Look, I’m totally fine eating special food, not sharing, and delighting in delicious food other people are too scared of. Good company is more important anyway. But I feel like there’s a disconnect. People think they can’t make the right food for people with food allergies. I don’t believe that. A friend of mine’s mother once said, “Look, there are a lot of things I say I can’t do that I know I could do. I just don’t want to. Do I think I could learn how to work the thermostat? Sure, I’m smart. But would I rather just put on a sweater? Yes. So I say I can’t use the thermostat. It’s just easier.”

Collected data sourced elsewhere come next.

These calculated values have been blurred a little, so none is exact

formula	space group	case	theory	remark	result
baddeleyite-type HfO2	-	complex of a titanium dopant on a hafnium site and an oxygen vacancy	approximate HSE06	-	association energy (Ti_Hf^0 + V_O^+ -> (Ti_Hf-V_O)^+, isolated defects minus complex) 1.17 eV
α-quartz SiO2	P3221	Mg on Si's site next to interstitial K	approximate HSE06	the host may rearrange around Mg_Si–K_i(+1); Mg_Si–K_i(+1) may not be converged; the host may rearrange around Mg_Si(0)	association energy (Mg_Si^0 + K_i^+ -> (Mg_Si-K_i)^+, isolated defects minus complex) 1.75 eV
Surrogate-model predictions

surrogate r²SCAN+rVV10 run on Na(110)–PbO(001) interface (remark: this method failed a lab check: a work of adhesion's change between two substrates) finished: interface separation energy = 0.31 J m⁻²
surrogate r²SCAN+rVV10 run on Ca₂Sn(001)/LaCuOSe(101) finished: work of separation per unit area = 1.07 J m⁻²
surrogate r²SCAN+rVV10 run on Co₂FeAl(100)/Bi₂Al₄O₉(001) (remark: this method failed a lab check: work of separation) finished: work of separation per unit area = 0.99 J m⁻²
surrogate r²SCAN+rVV10 run on NiGe(101)/ScS(100) finished: work of separation per unit area = 1.63 J m⁻²
surrogate r²SCAN+rVV10 run on NiS(101̄1)/ScGe(001) finished: work of separation per unit area = 2.1 J m⁻²
surrogate r²SCAN+rVV10 run on Pt(001)–ReB₂(101̄0) interface (remark: this method has passed no lab check, and failed one on pairs that react) finished: interface separation energy = 5.26 J m⁻²
surrogate r²SCAN+rVV10 run on In(101)–N-terminated Ti₃AlN(111) interface (remark: this method has passed no lab check, and failed one on pairs that react) finished: interface separation energy = 1.52 J m⁻²
surrogate r²SCAN+rVV10 run on fcc Co(111)/Pd₃Sn(100) finished: work of separation per unit area = 3.41 J m⁻²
Rough figures, taken from calculations and perturbed at random

m-HfO$_2$, Sr substituting for Hf neighboring interstitial Cu (Sr$_{Hf}$–Cu$_{i}$) | approximate HSE06 hybrid DFT (remark: the host may rearrange around Sr_Hf–Cu_i(-3)) | complex binding energy ((Sr$_{Hf}$–Cu$_{i}$) (q = -3) from Sr$_{Hf}$ (q = -2) + Cu$_{i}$ (q = -1), positive means attraction) 0.1 eV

I think hosts feel that way about food allergies. Trust me, it’s not that hard to cook differently. It’s annoying, it’s daunting, but it’s not hard. Making green beans isn’t any more difficult than tossing a salad — in fact, it takes less effort! But if you always make salads, branching out to green beans seems hard and intense. We’re creatures of habit. We don’t like to break molds.

People with food allergies — and I’d venture to say, especially parents of kids with food allergies — are good at adapting because we have to. We learn to cook for ourselves and for others. I try to accomodate every dietary need of anyone who comes to my home for a meal, even if it’s a diet for fun/weight loss/choice/etc. I’ve almost always succeeded, and in the cases where I haven’t been able to, it’s been the rare instance of my allergies mixed with a squash sensitivity mixed with Paleo. Maybe I could have done it, but considering this was back when I was on the super duper strict diet and basically only eating squash, I didn’t have enough foods to avoid corn for the paleo eater. But with allergies, sensitivities, diabetes, and new babies, I find I’m able to make a menu work. Yet, I can imagine that someone who isn’t used to making substitutions would find the task too difficult.

I don’t know whose responsibility it is to prep for the food allergic person — I think it is the food allergic person’s, because you can’t ever trust that someone isn’t going to make a mistake, and you always need to be prepared to a)get sick and b)avoid foods. It’s best to eat a little bit in advance if you’re attending a meal elsewhere, just in case you discover your host totally forgot about your onion powder allergy, or can’t quite remember the ingredients to the sauce but thinks they used the bottle in their trash and nothing else, maybe, but the ingredients in said bottle are cryptic and involve words like “spices.” Plus, if you don’t look out for you, you can’t expect others to.

However, I think it would be cool if hosts took on food allergies as a challenge and tried to make a meal that works. It’s not like the food allergic person is moving in and eating every. single. meal. with you. It’s one meal where you have to adjust your menu. Maybe you’ll find something cool. Maybe now isn’t the time to show off your really cool cod in mushroom sauce with praline topping dish that’s become your signature. Maybe now is the time to explore your kitchen and show off your creativity.

A friend recently had me over for a meal that only involved foods I could eat, except for a non-organic veggie platter and one kind of chicken (though she just happened to be making two kinds of chicken anyway and no one was going to eat both kinds). She appreciated that she got to play in the kitchen and make side dishes she would never have thought of. And they were delicious — everyone thought so. It would be cool to see more hosts try their hand at that exploration.

Though, I’m still grateful to be included, and still willing to bring my own food. Because ultimately, a meal isn’t about the food that’s served. It’s about the company that’s kept, the conversations around the table, and the joy of being together. Breaking bread — gluten free or otherwise — is just a way to keep our hands busy.